Protecting IoT devices from cyberattacks: A critical missing piece: Page 4 of 13

August 10, 2017 //By Alan Grau, Icon Labs
Protecting IoT devices from cyberattacks: A critical missing piece
When it comes to protecting IoT devices from cyber attacks, both device hardening and security appliance approaches each has its supporters, but there are trade-offs between “device-centric” and “appliance-centric.”

Secure communication

When most engineers think of security, they typically think of secure communication protocols such as SSL/TLS, SSH, and IPSec. In recent years, support for secure communication has been added to many embedded devices. While these protocols provide a first level of defence against protocol-based cyber attacks, they leave other attack vectors unprotected.

Security protocols are designed to protect against packet sniffing, man-in-the-middle attacks, replay attacks, and unauthorized attempts to communicate with the device, providing a good starting point for building secure devices.

Small IoT edge devices are adopting wireless protocols such as ZigBee, Bluetooth Low Energy (BLE), and other wireless and mesh networking protocols. These protocols have some built-in security. However, it is relatively weak and exploits have been published. Small IoT devices typically run on very low-cost, lower-power processors not supporting TLS or IPSec. For small edge devices, DTLS, which is TLS over UDP, can be used for secure communication.

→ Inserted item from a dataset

DFT (PBEsol) gives the (001) facet of Mn1 P1 Rh1 in Pnma (14.0 Å thick film) an average distance from each atom to its closest neighbor of 2.317 Å, a distance between the top and bottom atomic planes of the slab of 12.59 Å and a min. internuclear distance of 2.245 Å. hybrid DFT (HSE06) gives a neutral N vacancy in N1 O1 Ta1 in I4_1md (30-atom host supercell) a calculated widest band gap in the vicinity of the Fermi level of 1.491 eV and a calculated energy gap between occupied and unoccupied states of 0.000 eV. Experiment gives undoped N1 O1 Ta1 (P21/c) a band gap of 2.4 eV. MS-PBEl predicts that a (101) film of SrNi2Ga2 (about 12 Å thick (on the ordered crystal's own axes)) has a N(E) within ~0.2 eV of E_F of 0.543 states/eV per atom. SOGGA gives a sheet of Hf2ZrTi2S10 in C2/m (1 layer) (remark: doubtful: it includes the strain energy of another functional's geometry) an E_f of -1.43 eV atom⁻¹. DFT (LDA) predicts that the (11-20) facet of In1 N1 Ti2 in R-3m (4.6 Å thick film) has a WF of 3.60 eV. HSE12s gives substitutional O on the N site (site 1 of 2) in Al1 N3 Zr4 in P6_3/mmc (on 1 of 18 sublattice sites) a N(E) within ~0.4 eV of E_F of 0.251 states/eV per atom. DFT (PBEsol) predicts that a neutral Y antisite on the Ca site in Au3 Ca2 Y1 in Cmmm (relative to the pure elements, supercell of 24 atoms) has a defect formation energy of -0.29 eV. hybrid DFT (HSE06) gives substitutional Mn on the Ti site (site 2 of 3) in Ru6 Ti5 Zn1 in C2/m (on 1 of 10 sublattice sites) (remark: doubtful: it includes the strain energy of another functional's geometry) a substitution energy of 2.15 eV.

Secure boot and secure firmware updates

Secure boot and secure firmware update capabilities ensure an IoT device is running authorized code from the device manufacturer preventing the installation of malware or code modified by hackers.

Figure 3: Secure boot ensures that hackers are unable to install malicious code on an IoT device.

Secure boot begins with a first-stage bootloader programmed into a protected or non-writable storage location on the device. This first-stage boot loader validates the authenticity of the second-stage boot loader. The second-stage boot loader, which can be more complex and may be stored in reprogrammable flash memory, repeats the process, verifying the operating system and applications are valid.